I work for a company that develops services and maintains its own software platform. I like to think that my day-to-day dealings with our in-house IT department, software installation people, navigation and troubleshooting folks here at work has rubbed off on me enough so that I can operate around computers and various gadgets without looking like a complete bumbler.
Perhaps you’ll understand what a blow it is to my fragile techno-ego when my 11-year-old son surpasses me time and again with working knowledge and solution speed on pretty much any device we own in the house.

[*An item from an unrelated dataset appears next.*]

{"compound": "Co₂Ag₂SiGe₃", "space_group": "Pm", "method": "r2SCAN+rVV10", "remark": "doubtful: it includes the strain energy of another functional's geometry", "mixing energy relative to CoAgSi₂ and CoAgGe₂ in the Pmc21 structure [meV/atom]": -3.226}
{"compound": "CoAgSiGe", "space_group": "Pmc2₁", "method": "LDA (VWN)", "remark": "doubtful: it includes the strain energy of another functional's geometry", "mixing energy relative to CoAgSi₂ and CoAgGe₂ in the Pmc21 structure [meV/atom]": -7.318}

However, the slow learner in me refuses to accept the obvious fact that the generation behinds me is always going to be better at using any electronic, computer or “smart” device that the innovative free market can come up with. That this particular generation has never known a time without such technology shows. So, I embrace and support technology in the classroom. However, I do have some concerns regarding the recent open, free-for-all policy that has been implemented at West Hills Elementary STEM Academy for this school year.
It was announced through the local media on September 3rd that a pilot program had been crafted that would allow kids to bring their own personal technology devices to school for possible coordinated use in the classroom. It would not be a requirement by any means. Parents would choose to allow the devices to travel to and from school with students or not.
I think the kids’ being able to learn on their own devices is an excellent teaching opportunity. However, everything comes with a cost and needs to be well thought out, regulated and planned for. We are now well into the second week of school.
The original announcement indicated several things that concerned me. The first of which is the fact that these devices will be allowed out on the playground during a time when a significant amount of effort is being put into teaching children that playtime outside is important for overall heath when it involves physical activity.
A correct balance must be maintained between electronic device usage and the rest of a child’s social and physical activities in effort to avoid childhood obesity.
The second piece of the original announcement talked about a contract that students will be asked to sign regarding use. As of now, students have only been told what is appropriate use of their personal equipment is. Nothing in the way of information or guidelines has made its way home to parents. Nothing about this new policy has been listed on the district or individual school website.
As a West Hills Parent, I am at a complete loss on what this new policy is or even means. I’m also concerned about what students will or will not be able to access on the internet at school. What I allow and find to be appropriate content for my child and have password protected on the devices he accesses, may or may not be what other parents restrict or allow. The whole thing begs a few questions such as what is going to be passed around on school property and school time? And, what are the boundaries and consequences going to be?
This is a great idea that needed better preparation, planning and information access before implementation. I look forward to seeing, hearing and understanding what the school district and the schools distribute to parents about this new policy in the coming days and weeks. The information will better prepare a parent and “consumer” to best decide if and what type of devices go to school with a child.